# Exercise
Please copy, exactly as they appear below, the lines from the one containing "Shear modulus (GPa) | n/a | 22 | n/a | 25" through the one containing "At 0 K, r2SCAN".

+ + +

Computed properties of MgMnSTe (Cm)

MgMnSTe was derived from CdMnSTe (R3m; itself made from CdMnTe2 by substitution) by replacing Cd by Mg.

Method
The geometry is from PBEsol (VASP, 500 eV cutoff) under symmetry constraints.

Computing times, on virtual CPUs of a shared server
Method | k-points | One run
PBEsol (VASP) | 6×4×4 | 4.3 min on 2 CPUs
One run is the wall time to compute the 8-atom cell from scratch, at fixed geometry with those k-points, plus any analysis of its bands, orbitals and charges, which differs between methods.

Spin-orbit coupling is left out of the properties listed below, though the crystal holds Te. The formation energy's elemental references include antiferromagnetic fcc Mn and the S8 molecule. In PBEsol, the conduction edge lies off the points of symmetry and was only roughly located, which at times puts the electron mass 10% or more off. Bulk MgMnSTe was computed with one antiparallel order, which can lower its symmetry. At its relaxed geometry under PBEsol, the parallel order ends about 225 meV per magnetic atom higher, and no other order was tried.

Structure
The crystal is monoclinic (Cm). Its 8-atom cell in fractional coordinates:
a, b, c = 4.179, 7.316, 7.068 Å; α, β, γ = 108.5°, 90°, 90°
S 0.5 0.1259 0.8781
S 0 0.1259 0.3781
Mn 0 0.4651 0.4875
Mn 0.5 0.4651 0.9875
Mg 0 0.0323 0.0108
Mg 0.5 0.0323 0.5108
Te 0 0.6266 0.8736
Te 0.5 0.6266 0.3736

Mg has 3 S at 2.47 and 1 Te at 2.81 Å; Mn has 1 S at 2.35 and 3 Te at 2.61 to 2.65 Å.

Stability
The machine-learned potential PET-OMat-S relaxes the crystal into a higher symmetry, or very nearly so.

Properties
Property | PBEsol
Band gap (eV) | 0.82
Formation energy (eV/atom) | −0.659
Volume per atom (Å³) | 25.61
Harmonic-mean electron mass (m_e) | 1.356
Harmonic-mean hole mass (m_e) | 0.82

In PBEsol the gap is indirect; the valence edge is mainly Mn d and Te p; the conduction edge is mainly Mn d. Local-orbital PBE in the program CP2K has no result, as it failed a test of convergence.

+ + +

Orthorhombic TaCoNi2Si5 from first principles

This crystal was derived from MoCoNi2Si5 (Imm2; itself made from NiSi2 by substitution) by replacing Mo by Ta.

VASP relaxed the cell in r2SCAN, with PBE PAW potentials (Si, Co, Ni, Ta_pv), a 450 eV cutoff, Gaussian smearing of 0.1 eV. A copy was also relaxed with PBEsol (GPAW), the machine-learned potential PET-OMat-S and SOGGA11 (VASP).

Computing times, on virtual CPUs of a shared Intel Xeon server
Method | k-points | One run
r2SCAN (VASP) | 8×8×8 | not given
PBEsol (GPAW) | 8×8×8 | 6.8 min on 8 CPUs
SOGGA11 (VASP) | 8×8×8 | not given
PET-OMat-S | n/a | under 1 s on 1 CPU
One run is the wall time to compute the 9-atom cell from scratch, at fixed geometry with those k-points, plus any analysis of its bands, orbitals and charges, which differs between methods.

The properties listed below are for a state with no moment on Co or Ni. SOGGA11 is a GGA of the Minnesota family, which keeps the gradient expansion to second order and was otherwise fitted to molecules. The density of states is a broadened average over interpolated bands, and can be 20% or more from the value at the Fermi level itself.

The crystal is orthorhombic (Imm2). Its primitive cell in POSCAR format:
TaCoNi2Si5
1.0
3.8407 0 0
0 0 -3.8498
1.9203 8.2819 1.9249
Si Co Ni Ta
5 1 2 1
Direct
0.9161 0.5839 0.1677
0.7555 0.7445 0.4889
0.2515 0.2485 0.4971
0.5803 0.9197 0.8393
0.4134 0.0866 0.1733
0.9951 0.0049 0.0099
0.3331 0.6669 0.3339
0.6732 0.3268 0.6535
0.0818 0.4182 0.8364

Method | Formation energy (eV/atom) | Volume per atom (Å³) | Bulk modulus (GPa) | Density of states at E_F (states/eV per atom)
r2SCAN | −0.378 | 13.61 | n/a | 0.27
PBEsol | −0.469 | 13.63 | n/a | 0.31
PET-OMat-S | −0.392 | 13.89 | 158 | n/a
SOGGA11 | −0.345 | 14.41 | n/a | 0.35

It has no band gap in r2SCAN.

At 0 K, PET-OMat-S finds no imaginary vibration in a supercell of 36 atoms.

+ + +

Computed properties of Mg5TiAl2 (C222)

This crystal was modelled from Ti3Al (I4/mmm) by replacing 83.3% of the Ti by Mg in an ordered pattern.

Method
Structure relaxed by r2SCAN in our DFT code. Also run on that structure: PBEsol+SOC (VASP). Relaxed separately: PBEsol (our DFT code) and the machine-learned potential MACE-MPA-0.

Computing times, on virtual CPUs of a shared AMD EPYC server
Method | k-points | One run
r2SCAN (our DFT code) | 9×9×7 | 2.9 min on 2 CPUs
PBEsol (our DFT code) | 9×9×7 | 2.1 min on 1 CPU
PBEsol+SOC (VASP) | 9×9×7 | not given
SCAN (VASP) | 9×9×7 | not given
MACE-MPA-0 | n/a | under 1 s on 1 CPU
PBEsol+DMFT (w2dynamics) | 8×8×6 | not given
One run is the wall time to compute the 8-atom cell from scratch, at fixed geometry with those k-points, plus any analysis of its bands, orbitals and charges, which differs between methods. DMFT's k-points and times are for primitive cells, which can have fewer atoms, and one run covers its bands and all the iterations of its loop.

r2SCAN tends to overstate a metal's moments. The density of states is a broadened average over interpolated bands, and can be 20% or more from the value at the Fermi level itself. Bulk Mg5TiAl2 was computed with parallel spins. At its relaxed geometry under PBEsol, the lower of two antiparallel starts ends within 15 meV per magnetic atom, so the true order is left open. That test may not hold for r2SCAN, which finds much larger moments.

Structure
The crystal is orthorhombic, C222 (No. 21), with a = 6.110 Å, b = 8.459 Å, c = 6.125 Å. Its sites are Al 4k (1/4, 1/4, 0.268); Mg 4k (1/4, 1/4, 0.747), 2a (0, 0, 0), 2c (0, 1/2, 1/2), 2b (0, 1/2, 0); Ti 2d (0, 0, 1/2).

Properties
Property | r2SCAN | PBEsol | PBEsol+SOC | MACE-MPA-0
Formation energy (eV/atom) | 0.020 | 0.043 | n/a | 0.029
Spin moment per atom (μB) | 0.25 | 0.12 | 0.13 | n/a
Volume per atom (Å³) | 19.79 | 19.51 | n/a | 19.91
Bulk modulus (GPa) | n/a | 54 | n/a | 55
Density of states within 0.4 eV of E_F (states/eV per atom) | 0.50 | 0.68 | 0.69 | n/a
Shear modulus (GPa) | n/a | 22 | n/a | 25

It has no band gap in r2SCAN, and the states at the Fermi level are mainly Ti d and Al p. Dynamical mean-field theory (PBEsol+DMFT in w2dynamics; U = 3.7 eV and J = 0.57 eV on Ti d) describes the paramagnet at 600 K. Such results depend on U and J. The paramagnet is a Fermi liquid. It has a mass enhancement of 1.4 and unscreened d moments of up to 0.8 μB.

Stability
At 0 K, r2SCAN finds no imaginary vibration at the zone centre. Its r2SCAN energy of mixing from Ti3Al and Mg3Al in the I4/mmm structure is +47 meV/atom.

+ + +

# Answer to the problem
Shear modulus (GPa) | n/a | 22 | n/a | 25

It has no band gap in r2SCAN, and the states at the Fermi level are mainly Ti d and Al p. Dynamical mean-field theory (PBEsol+DMFT in w2dynamics; U = 3.7 eV and J = 0.57 eV on Ti d) describes the paramagnet at 600 K. Such results depend on U and J. The paramagnet is a Fermi liquid. It has a mass enhancement of 1.4 and unscreened d moments of up to 0.8 μB.

Stability
At 0 K, r2SCAN finds no imaginary vibration at the zone centre. Its r2SCAN energy of mixing from Ti3Al and Mg3Al in the I4/mmm structure is +47 meV/atom.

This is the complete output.